Question

I am having trouble with this problem. I cannot get the answer in the back of the book. y'=(x+y)/(2x)

Answer 1

solve the homogeneous equation

Answer 2

nonlinear

Answer 3

you can rewrite the equation in this way
\[y'=\frac{ x(1+\frac{ y }{ x })0 }{ 2x }=\frac{ 1+\frac{ y }{ x } }{ 2 }\]

Answer 4

without the zero there , missclicked

Answer 5

now u can set \[u=\frac{ y }{ x }=>y=ux=>y'=u'x+u\]

Answer 6

so now just substitude for y' and for u

Answer 7

that what I have been doing and I get \[\frac{ (x-y)^{2} }{ (x)^{3} }=c\]

Answer 8

hm i assume u have some mistake

Answer 9

I do not know what I did wrong.

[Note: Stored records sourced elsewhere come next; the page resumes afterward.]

Relaxed structures from a DFT study of Hf on W's site in W (Im-3m)

They can include metastable forms and reference structures, such as a clean host or a free molecule. Learned potentials proposed many of the starting structures, and made any amorphous part.

A periodic cell (HfW215), relaxed in r2SCAN:
216
Lattice="-9.507 9.507 9.507 9.507 -9.507 9.507 9.507 9.507 -9.507" pbc="T T T"
W 7.897 7.897 -7.897
W 6.339 6.339 -6.339
W 9.507 6.331 -6.331
W 6.331 9.507 -6.331
W 4.753 4.753 -4.753
W 7.923 4.753 -4.753
W 11.091 4.753 -4.753
W 4.753 7.923 -4.753
W 4.753 11.091 -4.753
W 7.922 7.922 -4.745
W 3.168 3.168 -3.168
W 6.337 3.169 -3.169
W 9.507 3.169 -3.169
W 12.677 3.169 -3.169
W 3.169 6.337 -3.169
W 6.338 6.338 -3.17
W 9.507 6.338 -3.167
W 3.169 9.507 -3.169
W 6.338 9.507 -3.167
W 3.169 12.677 -3.169
W 1.61 1.61 -1.61
W 4.762 1.585 -1.585
W 7.924 1.585 -1.585
W 11.09 1.585 -1.585
W 14.251 1.585 -1.585
W 1.585 4.762 -1.585
W 4.754 4.754 -1.584
W 7.922 4.753 -1.585
W 11.091 4.753 -1.585
W 1.585 7.924 -1.585
W 4.753 7.922 -1.585
W 7.922 7.922 -1.583
W 1.585 11.09 -1.585
W 4.753 11.091 -1.585
W 1.585 14.251 -1.585
Hf 0 0 0
W 3.176 0 0
W 6.342 0 0
W 9.507 0 0
W 12.672 0 0
W 15.838 0 0
W 0 3.176 0
W 3.176 3.176 0
W 6.34 3.169 0
W 9.507 3.169 0
W 12.674 3.169 0
W 0 6.342 0
W 3.169 6.34 0
W 6.338 6.338 0
W 9.507 6.338 0
W 0 9.507 0
W 3.169 9.507 0
W 6.338 9.507 0
W 0 12.672 0
W 3.169 12.674 0
W 0 15.838 0
W 1.61 -1.61 1.61
W 4.762 -1.585 1.585
W 7.924 -1.585 1.585
W 11.09 -1.585 1.585
W 14.251 -1.585 1.585
W -1.61 1.61 1.61
W 1.61 1.61 1.61
W 4.762 1.585 1.585
W 7.924 1.585 1.585
W 11.09 1.585 1.585
W 14.251 1.585 1.585
W -1.585 4.762 1.585
W 1.585 4.762 1.585
W 4.754 4.754 1.584
W 7.922 4.753 1.585
W 11.091 4.753 1.585
W -1.585 7.924 1.585
W 1.585 7.924 1.585
W 4.753 7.922 1.585
W 7.922 7.922 1.583
W -1.585 11.09 1.585
W 1.585 11.09 1.585
W 4.753 11.091 1.585
W -1.585 14.251 1.585
W 1.585 14.251 1.585
W 3.168 -3.168 3.168
W 6.337 -3.169 3.169
W 9.507 -3.169 3.169
W 12.677 -3.169 3.169
W 0 0 3.176
W 3.176 0 3.176
W 6.34 0 3.169
W 9.507 0 3.169
W 12.674 0 3.169
W -3.168 3.168 3.168
W 0 3.176 3.176
W 3.168 3.168 3.168
W 6.337 3.169 3.169
W 9.507 3.169 3.169
W 12.677 3.169 3.169
W -3.169 6.337 3.169
W 0 6.34 3.169
W 3.169 6.337 3.169
W 6.338 6.338 3.17
W 9.507 6.338 3.167
W -3.169 9.507 3.169
W 0 9.507 3.169
W 3.169 9.507 3.169
W 6.338 9.507 3.167
W -3.169 12.677 3.169
W 0 12.674 3.169
W 3.169 12.677 3.169
W 7.922 7.922 4.745
W 4.753 -4.753 4.753
W 7.923 -4.753 4.753
W 11.091 -4.753 4.753
W 1.585 -1.585 4.762
W 4.754 -1.584 4.754
W 7.922 -1.585 4.753
W 11.091 -1.585 4.753
W -1.585 1.585 4.762
W 1.585 1.585 4.762
W 4.754 1.584 4.754
W 7.922 1.585 4.753
W 11.091 1.585 4.753
W -4.753 4.753 4.753
W -1.584 4.754 4.754
W 1.584 4.754 4.754
W 4.753 4.753 4.753
W 7.923 4.753 4.753
W 11.091 4.753 4.753
W -4.753 7.923 4.753
W -1.585 7.922 4.753
W 1.585 7.922 4.753
W 4.753 7.923 4.753
W -4.753 11.091 4.753
W -1.585 11.091 4.753
W 1.585 11.091 4.753
W 4.753 11.091 4.753
W 6.339 -6.339 6.339
W 9.507 -6.331 6.331
W 3.169 -3.169 6.337
W 6.338 -3.17 6.338
W 9.507 -3.167 6.338
W 0 0 6.342
W 3.169 0 6.34
W 6.338 0 6.338
W 9.507 0 6.338
W -3.169 3.169 6.337
W 0 3.169 6.34
W 3.169 3.169 6.337
W 6.338 3.17 6.338
W 9.507 3.167 6.338
W -6.339 6.339 6.339
W -3.17 6.338 6.338
W 0 6.338 6.338
W 3.17 6.338 6.338
W 6.339 6.339 6.339
W 9.507 6.331 6.331
W -6.331 9.507 6.331
W -3.167 9.507 6.338
W 0 9.507 6.338
W 3.167 9.507 6.338
W 6.331 9.507 6.331
W 7.897 -7.897 7.897
W 4.753 -4.753 7.923
W 7.922 -4.745 7.922
W 1.585 -1.585 7.924
W 4.753 -1.585 7.922
W 7.922 -1.583 7.922
W -1.585 1.585 7.924
W 1.585 1.585 7.924
W 4.753 1.585 7.922
W 7.922 1.583 7.922
W 7.922 4.745 7.922
W -4.753 4.753 7.923
W -1.585 4.753 7.922
W 1.585 4.753 7.922
W 4.753 4.753 7.923
W -7.897 7.897 7.897
W -4.745 7.922 7.922
W -1.583 7.922 7.922
W 1.583 7.922 7.922
W 4.745 7.922 7.922
W 7.897 7.897 7.897
W 6.331 -6.331 9.507
W 3.169 -3.169 9.507
W 6.338 -3.167 9.507
W 0 0 9.507
W 3.169 0 9.507
W 6.338 0 9.507
W -3.169 3.169 9.507
W 0 3.169 9.507
W 3.169 3.169 9.507
W 6.338 3.167 9.507
W -6.331 6.331 9.507
W -3.167 6.338 9.507
W 0 6.338 9.507
W 3.167 6.338 9.507
W 6.331 6.331 9.507
W 4.753 -4.753 11.091
W 1.585 -1.585 11.09
W 4.753 -1.585 11.091
W -1.585 1.585 11.09
W 1.585 1.585 11.09
W 4.753 1.585 11.091
W -4.753 4.753 11.091
W -1.585 4.753 11.091
W 1.585 4.753 11.091
W 4.753 4.753 11.091
W 3.169 -3.169 12.677
W 0 0 12.672
W 3.169 0 12.674
W -3.169 3.169 12.677
W 0 3.169 12.674
W 3.169 3.169 12.677
W 1.585 -1.585 14.251
W -1.585 1.585 14.251
W 1.585 1.585 14.251
W 0 0 15.838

I keep getting the same answer.

Answer 10

ok i tell u what i get , i get smt like \[x-constant*\sqrt{x}=y\]

Answer 11

did you get to the point where u should find integrals of this
\[\int\limits_{}^{}{\frac{ dx }{ x }}=\int\limits_{}^{}{\frac{ 2du }{ 1-u }}\]

Answer 12

yep

Answer 13

so what did u get for the integrals?

Answer 14

\[\ln x +C=2\ln (1-v)\]

Answer 15

ok seems like you forgot a "-" sign in front of 2ln(1-u)

Answer 16

oh that it. this problem has been troubling me for hours. Such I stupid Mistake. Thanks a lot!

Answer 17

did u get right answer now ? :D and yeah such a shame losing so much time at just a - sign xD

Answer 18

yea I got the right answer.

Answer 19

cute , good luck ^^